_Instructions to follow_
Using the text on Theodosius below, explain why Theodosius was called "the Calligrapher." Answer in one to three sentences.

[[ Text open ]]

His most enduring legislative achievement was the Codex Theodosianus, completed in 438, which gathered all imperial legislation since Constantine I into a single collection and later formed a basis for the law code of Emperor Justinian I.
Theodosius earned the epithet 'the Calligrapher' for his aptitude in mathematics, history, astronomy, and writing. A surviving papyrus preserves his handwriting — described as the only extant handwriting of a Roman emperor before 476.
The Council of Ephesus and the Doctrinal Controversies
Theodosius was a devoted Nicene Christian who engaged closely in the doctrinal controversies of his age over the nature of Christ. Having met the monk Nestorius during a visit to Syria, he appointed him Archbishop of Constantinople in 428. Nestorius proposed the compromise title 'Christotokos' to resolve debates over whether Mary could be called 'Theotokos,' the birth-giver of God; his position was rejected as heretical and was opposed by Archbishop Cyril of Alexandria and by Pulcheria.

[[ Text closed ]]
[[ Entries supplied open ]]

Simulation summary

Br-substituted, OH-terminated amorphous Al<sub>2</sub>O<sub>3</sub> (rearranged, 0.9 OH nm⁻² replaced), in-plane supercell area: 1.11 nm2 by r2SCAN+rVV10 (remark: from a provisional projection; one patch of a glass that a learned potential made) => mean ICOHP per Br-Al bond, added Br with 1 Al neighbors -6.15 eV, mean Br-Al bond order (ICOBI) for added Br bonded to 1 Al 0.78
initially unpassivated aluminum (111) surface with bromine adsorbed to an areal density of 10.9 atoms/nm², in-plane supercell area: 0.83 nm2 by r2SCAN+rVV10 (remark: a rebuilt layer, which a real surface needn't reach; from a provisional projection) => mean ICOHP per Br-Al bond, added Br with 1 Al neighbors -6.60 eV, mean Br-Al bond order (ICOBI) for added Br bonded to 1 Al 0.93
{"compound": "CsCl-type ScAg", "measured": "volume 19.86 Å³/atom (diffraction)", "method": "r2SCAN meta-GGA", "volume per atom [Å³ per atom]": 19.9}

Formula & Space group & Case & Theory & Result \\
\hline
iridium oxide IrO$_2$ & No. 65 & under +1% of biaxial strain in the (110) plane & PBEsol & DOS near E$_F$ (about ±0.4 eV) 0.474 states/eV per atom \\
CaCdC$_2$O$_6$ & No. 148 & - & PBE+D3 & reciprocal of the direction-averaged inverse hole effective mass 2.073 m_0 \\
TiNbCN & No. 187 & point defect Mn$_{\mathrm{Ti}}$ (next to 5 N), 11.1% Mn & r²SCAN & DOS near E$_F$ (about ±0.4 eV) 0.432 states/eV per atom; degree of spin polarisation around E$_F$ -8.74 %; M$_{tot}$ per cell 3.623 μ_B; highest spin magnetic moment among all atomic sites 3.555 μ_B \\
Cu$_2$GeTe$_3$ (100) surface & No. 44 & 4.3 Å film & SevenNet-0 (machine-learned potential) & surface energy γ 0.19 J/m2 \\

Calculations on Hf2 S1 Se5 Zr1 (space group Cm, monoclinic) (-2% isotropic strain within the (001) plane) with HSE06+D3 yield a calculated Eg^dir of 1.940 eV, an E(ε) − E(0) of 9.587 meV/atom and an average in-plane stress (tensile positive) of -3.062 GPa.
Calculations on Ag1 Ga2 Na1 Te4 (space group I4̄, tetragonal) with PBEsol (remark: doubtful: the cell and its end members may not have kept one structure) yield an enthalpy of mixing ΔH_mix from the I4̄2d end members AgGaTe₂ and NaGaTe₂ of 27.72 meV/atom.
With BEEF-vdW, we obtain for Ir5Pt3 (space group P4/mmm) a near-Fermi-level density of states (DOS, window half-width ≈ 0.2 eV) of 1.402 states/eV per atom.
Calculations on In1 Sb1 Sn1 (space group P6₃mc, hexagonal) with mBEEF yield a formation energy from the elements of 0.0 eV atom⁻¹.
With PBEsol, we obtain for LuB6 (space group Pm-3m) a lowest ω_opt(Γ) (< 0 if imaginary) of 37.09 cm^-1.
With PBEsol, we obtain for RbKN2F (space group C2/m) a near-Fermi-level density of states (DOS, window half-width ≈ 0.4 eV) of 0.394 states/eV per atom, an arithmetic mean of the Voigt and Reuss shear moduli of 12.50 GPa, a Hill Young's modulus EH of 32.05 GPa, a maximum zone-centre vibrational frequency of the computational cell of 1902 cm^-1, an enthalpy of mixing ΔH_mix from the C2/m end members K₂N₂F and Rb₂N₂F of 4.762 meV/atom and a Poisson's ratio νH in the Hill approximation of 0.282.
Calculations on ordered Mg₀.₂₅Cd₀.₇₅Te₀.₇₅Se₀.₂₅ (space group Pm, monoclinic) with r2SCAN (remark: doubtful) yield a mean high-frequency relative permittivity of 6.440 and a directionally averaged long-wavelength refractive index of 2.538.
Calculations on Nb1 Rh1 Sb1 (space group F4̄3m, cubic) with MS2 yield a near-Fermi-level density of states (DOS, window half-width ≈ 0.2 eV) of 1.395 states/eV per atom and a mean Fermi velocity ⟨vF⟩ of 2.119 10⁵ m/s.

[[ Entries supplied closed ]]

_Written solution_
Theodosius was called "the Calligrapher" because of his aptitude in mathematics, history, astronomy, and writing.